Seaworthy

On the schooner Sultana, passengers get an education about the Colonial era and the Chesapeake Bay -- and they also learn something about community spirit.

Eastern Shore

August 25, 2002|By Ellen Uzelac | Ellen Uzelac,Special to the Sun

It's a small ship, just over 50 feet long, but everything else about the Sultana is big -- its style, its story and, most of all, its presence in the Eastern Shore town that built it.

If ever a ship has held a community in its thrall, surely it is this one. Folks in historic Chestertown watched the Sultana being built, launched and, just over a year ago, commissioned at the town dock.

Now, this bewitching vessel -- a reproduction of the 1768 schooner Sultana -- is making public sails from its home port on the Chester River as well as from St. Michaels and Annapolis.

As Barry Treftz, a passenger on his inaugural outing, put it recently: "Wow. Everybody in Maryland should do this, just to appreciate where we live. You know what really surprises me? The quiet. It's just so quiet."

Treftz lives in Galena, 12 miles from the Sultana's dock. I live even closer, just a few blocks away. In the months since the Sultana tied up at the Cannon Street pier, I've had lots of visitors stop and ask about the boat. One woman even wondered if it was part of a movie set. Looking at the Sultana, you realize that's a perfectly reasonable question.

My favorite time to watch the Sultana is on damp, gray mornings when just its bones show through the mist. But to sail on it? Over the last few months, I've gone out three times -- once on a public sail from St. Michaels, once from Chestertown on an educational excursion with an energetic group of fourth-graders, and the last time, again from home port, to watch the Sultana take part in a Revolutionary War re-enactment exercise.

Like Treftz said: "Wow."

'A proper vessel'

Today, the Sultana operates primarily as the "Schoolship of the Chesapeake," an educational vessel that will serve thousands of students this year. The original ship had a far different mission. That Sultana was built in Boston in 1767 as a merchant cargo schooner but its heft and tight, seaworthy lines attracted the attention of the British Royal Navy, which bought the ship a year later to help enforce the newly enacted tea taxes on the North American coast.

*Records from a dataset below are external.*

DFT results

r2SCAN+rVV10 predicts that tetragonal Ag1 Br1 O1 Pb1 [P4/nmm] has a crystal density of 7.71 g/cc, a decomposition energy ΔEd (compound minus competing phases) of 9 meV per atom and a cohesive energy per atom of 3.50 eV atom⁻¹.

DFT (PBE) predicts that Rh2As [Pnma] has a crystal density of 10.61 g/cc, a cohesive energy per atom of 5.18 eV atom⁻¹ and a total DOS at the Fermi energy of 0.74 per eV per atom.

r2SCAN+rVV10 predicts that cubic K1 O3 Te1 [Fm-3m] has a crystal density of 5.30 g/cc and a cohesive energy per atom of 3.81 eV atom⁻¹.

r2SCAN+rVV10 predicts that Sr(ClO4)2 [C2/c] has a crystal density of 3.50 g/cc and a cohesive energy per atom of 3.27 eV atom⁻¹. Experiment gives Sr(ClO4)2 (phase not stated) a density of 2.973 g/cm³.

We ran hybrid DFT (HSE06) on KTaN2 (110) (space group I-42d, No. 122) (8.2 Å film) and found that its calculated minimum direct band gap is 1.823 eV. Experiment gives bulk KTaN2 (Pbca) a band gap of 2.5 eV (powder, diffuse reflectance). We ran DFT (LDA) on a slab cut parallel to the (110) plane of lithium chloride (about 12 Å thick) and found that its conduction band minimum below the vacuum level is 2.23 eV. When tin disulfide (space group Fm-3m, No. 225) is calculated with DFT-PBEsol, the calculated bandgap energy is 0.00 eV. When SnS2 (P-3m1) is measured, the band gap is 2.1 eV (n-type). We ran DFT (r2SCAN) on the Fe_Ir defect in Sr3CoIrO6 (space group R-3c, No. 167) (1 in 4) and found that its electronic density of states near the Fermi level (within about 0.4 eV) is 0.378 states/eV per atom, its DOS spin polarization near E_F is -87.01 %, its total spin magnetic moment of the cell is 17 μ_B and its max. atomic spin moment m_s is 2.728 μ_B. We ran DFT (LDA) on Sn4TeSe3 (space group Pm-3m, No. 221) and found that its ΔH_f is -0.41 eV atom⁻¹. When Nb4WGe3 (space group I4/mcm, No. 140) is calculated with PET-OMat-S (machine-learned potential), the cell volume per atom is 16.6 Å^3/atom. When the neutral Sn_Se defect in K2SnSeTe (space group P-1, No. 2) (30-atom cell) is calculated with DFT (r2SCAN), the maximum atomic displacement in the host lattice is 0.871 Å. When the Pb_In defect in BaInSnH (space group P3m1, No. 156) (1 in 9) is calculated with WC (remark: doubtful: it includes the strain energy of another functional's geometry), the energy of substitution is 0.95 eV. We ran r²SCAN+rVV10 on Mn substituting for Ti in Ti2NbIn (space group Fm-3m) (1 in 16) and found that its max. atomic spin moment m_s is 3.651 μ_B. When the neutral In_Ga defect (site 2 of 2) in InGa2Al3Sb6 (space group Cm, No. 8) (36-atom cell, from the pure elements) is calculated with r²SCAN+SOC (remark: doubtful: it includes the strain energy of another functional's geometry), the formation energy is 0.05 eV. When Ba2SiGe3 (space group Imm2, No. 44) is calculated with DFT-PBEsol, the density is 5.368 g cm⁻³, the average nearest-neighbour interatomic distance is 2.813 Å, the unit-cell edge length a is 4.303 Å, the lattice parameter b is 9.628 Å, the c-axis length is 7.775 Å and the average bond length from Si to its 3 closest atoms is 2.481 Å. We ran DFT-PBEsol on Fe5Co6Al (space group Immm, No. 71) and found that its cell volume per atom is 11.0 Å^3/atom. When the N_C defect in Ti6GaC (space group R-3, No. 148) (1 in 4) is calculated with r²SCAN+SOC, the electronic density of states near the Fermi level (within about 0.4 eV) is 0.906 states/eV per atom. When the (010) surface of AuAg5Zn6 (space group Cmmm) (13.1 Å film) is calculated with DFT (r2SCAN), the specific surface energy is 0.97 J/m^2. We ran r²SCAN+rVV10 on Al substituting for Co in Zr5CoPb3 (space group P63/mcm) (1 in 4) and found that its energy of substitution is -0.69 eV. We ran HSE06+D3(BJ) on the Se_S defect (site 3 of 6) in Bi3InS6 (space group Cm, No. 8) (1 in 18) and found that its calculated largest eigenvalue gap in the neighborhood of the Fermi level is 1.431 eV and its calculated E_LUMO − E_HOMO is 1.431 eV.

First-principles data

Formula	Space group	Functional	Remark	Heat of formation [eV/atom]
In2Ga2AlAs3Sb2	#8	MACE-MPA-0+D3(BJ) (machine-learned potential)	-	-0.17
W4ReS9Te	#8	r2SCAN+D3(BJ)	-	-0.77
CsNa3La2Ru2O12	#115	PBEsol	-	-1.72
Mn2Fe4Ni	#166	PBEsol	-	0.03
Ge2PtS2Te2	C2/m	r2SCAN+D3(BJ)	-	-0.33
Rh4PtGa5	#123	PBEsol	-	-0.66
Zr3Co2Ga4	#12	r2SCAN	-	-0.53
ScZrSnC	#186	PBEsol	-	-0.84
Mg2Pd3Sb	#164	HSE06	doubtful: it includes the strain energy of another functional's geometry	-0.84
Y2IrSi2	C2/m	PET-OMAD-S (machine-learned potential)	-	-1.04
RbLiSnF6	#149	r2SCAN+SOC	doubtful: it includes the strain energy of another functional's geometry	-2.97
HfIrGe	#186	r2SCAN	-	-0.81
LaCoGe2	Cmcm	PBEsol	-	-0.74
Rb2IBrF2	Cmcm	WC	doubtful: it includes the strain energy of another functional's geometry	-1.88
Ir2PdSn4	#166	r2SCAN+D3(BJ)-ATM	doubtful: it includes the strain energy of another functional's geometry	-0.34
MgZn5STe2Se3	#6	LDA	doubtful: it includes the strain energy of another functional's geometry	-0.58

"Has the Character of being a good Sailor. ... Appears well wrot & put together ... a proper vessel fit for his Majesty's service," noted the Royal Navy shipwrights who surveyed the Sultana before it was refitted, armed and provisioned.

The smallest schooner ever to serve in the Royal Navy, Sultana patrolled the Chesapeake, Delaware and Narragansett bays, among other waters, from 1768 to 1772, often coming under attack from rebellious colonists. But, because the ship was undermanned and insufficiently armed, the Sultana was relieved of duty, returned to England and sold out of the admiralty.

That might have been the end of the Sultana except that it was one of the most thoroughly documented American-built vessels from the Colonial period. Drawings, logbooks, crew lists and correspondence all survived.

More than two centuries later, drawings of the Sultana and, later, three-dimensional models, caught the eye of John Swain, an Eastern Shore boat builder.

"I don't know, she's such a pretty little ship," says Swain, who during a 36-year career has built 65 boats, though none of the Sultana's tonnage, size and historical significance. "I guess I got hooked," he says. "I wanted to build her."

A few years ago, Swain approached his friend and colleague Drew McMullen with the idea. The two had just finished a project reconstructing a Chesa-peake Bay skipjack and oyster buy boat for Echo Hill Outdoor School not far from Chestertown.

"A week before I was going to move away, John Swain pulled out a drawing of the Sultana and said, 'Let's build this.' He had seen a vessel in Holland that had been built by a small town," says McMullen, now executive director of Sultana Projects Inc., the nonprofit group that operates the Sultana and its programming. "They pulled it off in that small town," McMullen remembers Swain saying. "Why not Chestertown?"

In 1997, the two assembled a business plan and mission statement, then pitched the idea to the community. The Sultana would be a school ship -- a hands-on living classroom where students would learn about Colonial history and the natural environment of the Chesapeake Bay.

The community bit. With primary patronage coming from the community group Chester River Craft & Art, construction began at a shipyard just blocks from Chestertown's historic waterfront in late 1998. It was a huge effort, with as many as five shipwrights supervising more than 100 regular volunteers, among many others -- including 3,000 schoolchildren. In all, volunteers contributed more than 50,000 hours to the $1.25 million project.

The hull was built from original plans. What the shipwrights didn't know was re-created from logbooks and nautical practices of the era. Virtually nothing was bought off the shelf. Even the nuts and bolts were custom-made. Though power tools were used, everything was finished with traditional tools.